(293e) The Activation of Alkanes at Electrochemical Interfaces Using Real-Time Control of Potentials: Novel Avenues for Energy Storage and Sustainable Chemical Manufacturing

Producing fuels and chemicals using renewable electricity holds the promise to enable a truly sustainable circular economy based on sustainably produced carriers of electrical energy and sustainably produced chemicals. The science which allows us to link electricity to chemical transformations, electrocatalysis, remains chiefly focused on the electricity-driven transformation of small inorganic molecules such as CO₂, H₂O, N₂, as well as the oxidation and reduction of alcohols. However, comprehensive electrification of society will require electrocatalytic reactions that can promote the central processes that sustain today’s society: alkane transformations.
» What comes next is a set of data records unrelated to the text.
Simulation summary

ScBiTe3 (scandium bismuth telluride) (space group No. 2) / B3PW91 / calculated bandgap: 1.90 eV
SnPtTe4 (tin platinum telluride) (space group No. 74) / PBEsol / mean atomic volume: 30.3 Å³/atom
intermetallic MgTi2Pt4Zn (space group No. 166) / PET-OMat-S (machine-learned potential) (remark: without LO-TO splitting) / top zone-centre optical mode: 306 1/cm
Zn6Se4TeS (space group No. 21) / HSE06 / calculated bandgap: 2.34 eV
manganese dihydride (space group No. 225) / HSE06 / calculated bandgap: 0.00 eV
HfMn2AsP (space group No. 107) / vdW-DF3-opt1 / DOS near E_F (about ±0.4 eV): 0.785 states/eV per atom
Sc2Rh4SnGe (scandium rhodium tin germanide) (space group No. 129) / HISS / mean atomic volume: 15.3 Å³/atom
intermetallic MoCu5 (space group No. 65) / SOGGA / DOS near E_F (about ±0.2 eV): 0.524 states/eV per atom
intermetallic LaCoIn4 (space group No. 63) / SevenNet-l3i5 (machine-learned potential) / bulk modulus: 63 GPa
AuPd2CoSn2 (space group P3m1) / HSE06 / lowest zone-center optical phonon frequency (negative if imaginary): 71.89 1/cm
Y2Mn3NiSi4 (yttrium manganese nickel silicide) (space group No. 115) / PBEsol / DOS near E_F (about ±0.2 eV): 0.583 states/eV per atom / Voigt–Reuss–Hill shear modulus: 81.67 GPa / VRH Young's modulus: 206.7 GPa / elastic modulus C11: 222.1 GPa / elastic modulus C12: 107.2 GPa / elastic modulus C13: 112.0 GPa
Ag2CuF4 (space group Cmce), -0.5% biaxial strain in the (001) plane / r²SCAN / net magnetic moment μ: 0.14 Bohr magnetons per atom
Cu2Te2Se (space group No. 12) / AM05 (remark: doubtful: it includes the strain energy of another functional's geometry) / enthalpy of formation: 0.03 eV per atom
HT-TiPtGe / PBEsol / mean atomic volume: 15.3 Å³/atom
ZrNi2Ge3 (zirconium nickel germanide) (space group No. 139) / PET-OMat-S (machine-learned potential) / mean atomic volume: 15.7 Å³/atom
intermetallic SrAu3Pb (space group No. 129) / r2SCAN+rVV10+SOC (remark: doubtful: it includes the strain energy of another functional's geometry) / enthalpy of formation: -0.36 eV per atom
MgCdBe2Te4 (magnesium cadmium beryllium telluride) (space group No. 156) / HSE06 / elastic modulus C33: 108.8 GPa / elastic modulus C44: 14.26 GPa / Poisson's ratio (Hill): 0.309 / aggregate compressional wave velocity V_P: 3.837 km s⁻¹ / transverse sound velocity v_t of the polycrystalline aggregate: 2.018 km s⁻¹ / Debye temperature derived from elastic moduli: 221.0 K
CoGe (space group P63/mmc), started as P63/mmc / HSE06 (remark: doubtful: it includes the strain energy of another functional's geometry) / relative energy vs. the C2/m polymorph: 70.01 meV/atom
intermetallic LaFe4Al8 (space group No. 139), -1.5% biaxial strain in the (001) plane / PBEsol / strain component in the direction normal to (001): 0.604 %
CB4Cl6O (space group R3m), at 0.5 GPa / r2SCAN+D3(BJ) / mean atomic volume: 20.2 Å³/atom [measured: CB4Cl6O (R3m) at ambient pressure: volume 22.69 Å³/atom (292 K, diffraction)]
HfSeTe (space group No. 24) / optB88-vdW / calculated minimum direct energy gap: 1.517 eV
intermetallic Pd6NiBi (space group No. 123) / AM05 / net magnetic moment μ: 0.15 Bohr magnetons per atom
C7BrF4N (space group No. 33), at 4 GPa / LDA / m_h* (harmonic average over directions): 2.610 m_e
SrMoWS6 (strontium molybdenum tungsten sulfide) (space group No. 15) / TASK / electron effective mass m*: 0.60 m_e
BaSr3Zr4O12 (barium strontium zirconium oxide) (space group No. 111) / TASK (remark: doubtful) / m_h* (harmonic average over directions): 2.560 m_e
intermetallic W6Ni7 (space group No. 166), +1.5% biaxial strain in the (0001) plane, other dimensions held / r²SCAN / DOS near E_F (about ±0.4 eV): 1.066 states/eV per atom / total energy per atom referenced to zero strain: 11.64 meV/atom / avg. in-plane stress (+ = tension): 9.607 GPa
NaMg5 (space group P6/mmm), on the lattice of SrMg5 / HSE06 / DOS near E_F (about ±0.2 eV): 0.404 states/eV per atom / Voigt–Reuss–Hill shear modulus: 18.22 GPa / VRH Young's modulus: 43.05 GPa / elastic modulus C11: 38.85 GPa / elastic modulus C12: 9.65 GPa / elastic modulus C13: 11.73 GPa
Cr3C2 (space group Cmcm), +2.4% uniaxial strain along [010] / optB86b-vdW / DOS near E_F (about ±0.2 eV): 0.725 states/eV per atom
C7H8N4S (space group P21), at 2 GPa / rVV10 / m_h* (harmonic average over directions): 2.368 m_e
bismuth vanadate (space group No. 63) / PET-MAD-S 1.6 (machine-learned potential) / bulk modulus: 61 GPa [measured: BiVO4 (C2/c): bulk modulus 150 GPa]
Ni12AlP3 (nickel aluminum phosphide) (space group No. 123) / rMS-RPBEl / calculated bandgap: 0.00 eV
cesium uranyl chloride (space group No. 12), +2.25% biaxial strain in the (001) plane / HSE06 (remark: doubtful) / electron effective mass m*: 8.02 m_e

In this presentation, I will show how fundamental understanding of the interfacial processes occurring in electrocatalytic reactions, combined with monolayer-sensitive differential electrochemical mass spectrometry, allows us to independently control the elementary steps (adsorption, transformation, desorption) of complex alkane transformation reactions, allowing for the room-temperature fragmentation of ethane into methane, as well as for enabling the extraction of the chemical energy stored in alkanes in the form of electricity. I will show how we can apply these technologies to expand the reaction scope of electrocatalysis, allowing for novel avenues in energy storage, chemical synthesis and plastics recycling.